I have just booked myself a holiday for Christmas. Inspired by a former lecturer, I will be going to a place I've wanted to go for a long time but just never got around to, or maybe, never had the guts to. I asked two people to go with me. The first said yes and then had a minor meltdown. The second said Christmas is so far away and she would think about it. In the meantime, I just went ahead and booked myself a bed.
Why not?
I hated Christmas last year. I spent most of the day cooking for people who were ultimately ungrateful and I thought, hang on, this is not how I want to spend Christmas in 2015. I want to pick my own party. Even if it's a party of one. Far from the madding crowd's ignoble strife.
I've become really good at being by myself. I prefer doing things along. Why not, after all, why ever not?
Alone, I can read. Alone, I can write. Alone, I can think my own thoughts without the screaming of another soul beside me.
So, alone it is. Alone it is.
My father, I think, sensing my growing distance and not happy with the diet I happen to be on which makes him not cook for himself...has started making his funeral plans. He feels ill now. So ill that today he started talking about death again. He told he that he has a fixed deposit at Maybank and to be sure to make a claim on it should anything happen to him.

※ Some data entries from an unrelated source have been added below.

## manganese iron boride (MnFeB2) (Amm2, orthorhombic), +1.5% (001) biaxial strain
DFT-PBEsol results
density of states within about 0.2 eV of the Fermi level: 0.541 states/eV per atom
mean Fermi velocity: 2.936 10⁵ m/s
spin polarisation near the Fermi level: -37.56 %
largest spin moment on one atom: 1.634 μB
energy relative to the unstrained cell: 5.941 meV/atom
mean in-plane stress, positive in tension: 7.969 GPa

## CaCuSb (P63/mmc)
DFT-PBEsol results
remark: without LO-TO splitting
top optical phonon: 222 cm⁻¹

## TiV2Ga3 intermetallic (Cmmm, orthorhombic), under uniaxial strain of +2.4% in the [010] direction, other dimensions fixed
DFT-PBEsol results
density of states within about 0.2 eV of the Fermi level: 0.551 states/eV per atom
energy relative to the unstrained cell: 4.932 meV/atom
uniaxial stress, positive in tension: 4.642 GPa

## B5N4P (I-4), +0.8% uniaxial strain along [001]
DFT-PBEsol results
remark: without LO-TO splitting
top optical phonon: 1047 cm⁻¹

## TaVGa2 intermetallic (Amm2, orthorhombic)
DFT-HSE06 results
lowest optical phonon at the zone centre (negative if imaginary): 45.67 cm⁻¹

## α-VIr, under uniaxial strain of -1.2% in the [010] direction
DFT-PBEsol results
density of states within about 0.2 eV of the Fermi level: 0.670 states/eV per atom
mean Fermi velocity: 2.876 10⁵ m/s
energy relative to the unstrained cell: 1.741 meV/atom
uniaxial stress, positive in tension: -3.367 GPa

## sodium lead tin chloride (Na2PbSnCl6) (R3, rhombohedral)
DFT (LDA) results
calculated band gap: 3.11 eV

## Zn2SiO4 (I-42m, tetragonal)
DFT-HSE06 results
calculated smallest direct gap: 5.117 eV
hole mass (harmonic mean over directions): 1.775 m_e
experimental value: Zn2SiO4 (willemite, R-3): band gap = 5.4 eV

## Sc2Te (I4/mmm), -3% biaxial strain in the (001) plane
DFT-HSE06 results
density of states within about 0.2 eV of the Fermi level: 0.645 states/eV per atom
energy relative to the unstrained cell: 19.84 meV/atom
mean in-plane stress, positive in tension: -5.093 GPa

## Mn2Co2HfZrSi4 (C222, orthorhombic)
DFT-PBEsol results
bulk modulus: 196 GPa

## magnesium cadmium zinc sulfide (Mg2CdZnS4) (P-4m2, tetragonal)
DFT-PBEsol results
volume: 22.2 Å³ per atom

## lutetium nickel oxide (Lu3Ni2O6) (I4/mmm, tetragonal)
DFT-PBEsol results
density: 9.955 g/cm³
mean distance to the nearest neighbour: 2.035 Å
lattice constant a: 3.755 Å
lattice constant c: 17.47 Å
mean distance from the Lu site to its first shell of neighbours: 2.283 Å

## GeSiCSn (P3m1, trigonal), under 15 GPa pressure
MS-B86bl results
volume: 16.6 Å³ per atom

## indium gallium phosphide (In2Ga5P7) (R3m, rhombohedral)
DFT-r2SCAN results
lattice constant a: 3.943 Å
lattice constant c: 67.94 Å
density: 4.329 g/cm³
mean distance to the nearest neighbour: 2.381 Å

## Rh3Pd3Zn3In2Ga (Cmm2, orthorhombic)
HSEsol results
calculated band gap: 0.00 eV

## SrGe3Si (I4mm, tetragonal)
PET-MAD-S 1.6 (machine-learned potential) results
volume: 21.7 Å³ per atom

## Cd3Hg2SeTe4 (I-4m2, tetragonal)
Stillinger-Weber (force field) results
remark: without LO-TO splitting
top optical phonon: 203 cm⁻¹

## Mo2Cr3Fe intermetallic (R-3m, rhombohedral)
DFT-PBEsol results
remark: without LO-TO splitting
top optical phonon: 394 cm⁻¹

## Sc3Te2S2 (C2/m, monoclinic)
PET-OMat-S (machine-learned potential) results
bulk modulus: 55 GPa

## hafnium aluminum nitride (Hf2AlN) (C2/m, monoclinic)
PET-OMat-S (machine-learned potential) results
volume: 15.9 Å³ per atom

## InGa2Al3As4Sb2 (Cm, monoclinic), under uniaxial strain of -3% in the [100] direction
HISS results
calculated band gap: 1.12 eV

## rhenium rhodium cobalt silicide (ReRhCoSi) (F-43m, cubic)
DFT-PBEsol results
energy of formation: 0.13 eV per atom

## SnSi5C6 (Pmm2, orthorhombic)
DFT-PBEsol results
calculated band gap: 0.76 eV

## Al2B2P3As (P3m1, trigonal), +3% shear deformation between [0001] and [11-20]
PET-OMat-S (machine-learned potential) results
energy relative to the unstrained cell: 2.275 meV/atom
shear stress: 1.471 GPa

## TiZr2 intermetallic (I4/mmm, tetragonal)
r²SCAN+SOC results
volume: 21.5 Å³ per atom

## ThSe2Cl2 (C2/m)
optB86b-vdW results
remark: doubtful: it includes the strain energy of another functional's geometry
energy of formation: -1.73 eV per atom

## NaCaCO3F (P-6m2, hexagonal)
DFT-HSE06 results
volume: 13.5 Å³ per atom

## ordered LaMg0.5Cd0.5 (P4/mmm, tetragonal)
r²SCAN+D4 results
volume: 30.4 Å³ per atom

## Ta4SnC2As (P-6m2, hexagonal)
DFT-PBEsol results
volume: 14.7 Å³ per atom

## Pt2Mo-type VNi2 (Immm, orthorhombic), -1.6% (001) biaxial strain
DFT-r2SCAN results
volume: 10.9 Å³ per atom
experimental value: unstrained VNi2 (Immm): volume = 11.57 Å³/atom (diffraction)

## Rb2Li2SeTe (P4mm, tetragonal), with the lattice vectors of K2Li2SeTe
DFT-PBEsol results
mean distance to the nearest neighbour: 2.906 Å
mean distance from the Rb site to its first shell of neighbours: 3.573 Å

## GeGa2O4 (Ama2, orthorhombic), -1% (010) biaxial strain
DFT-r2SCAN results
calculated smallest direct gap: 3.934 eV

So, tomorrow, with the new cleaner's coming in the morning, I will go pack some food for him to have both for lunch and dinner. Maybe if he eats, he will feel better.
The thing is, when I cook enough for it to last the whole week, he wastes the food. He finds fault with it. And then it has to be thrown away. And now he acts neglected. Dying. Sad. Abandoned.
So I will do the best I can.
But I will also be getting on with my life.
And I will people it with those I really want to be around.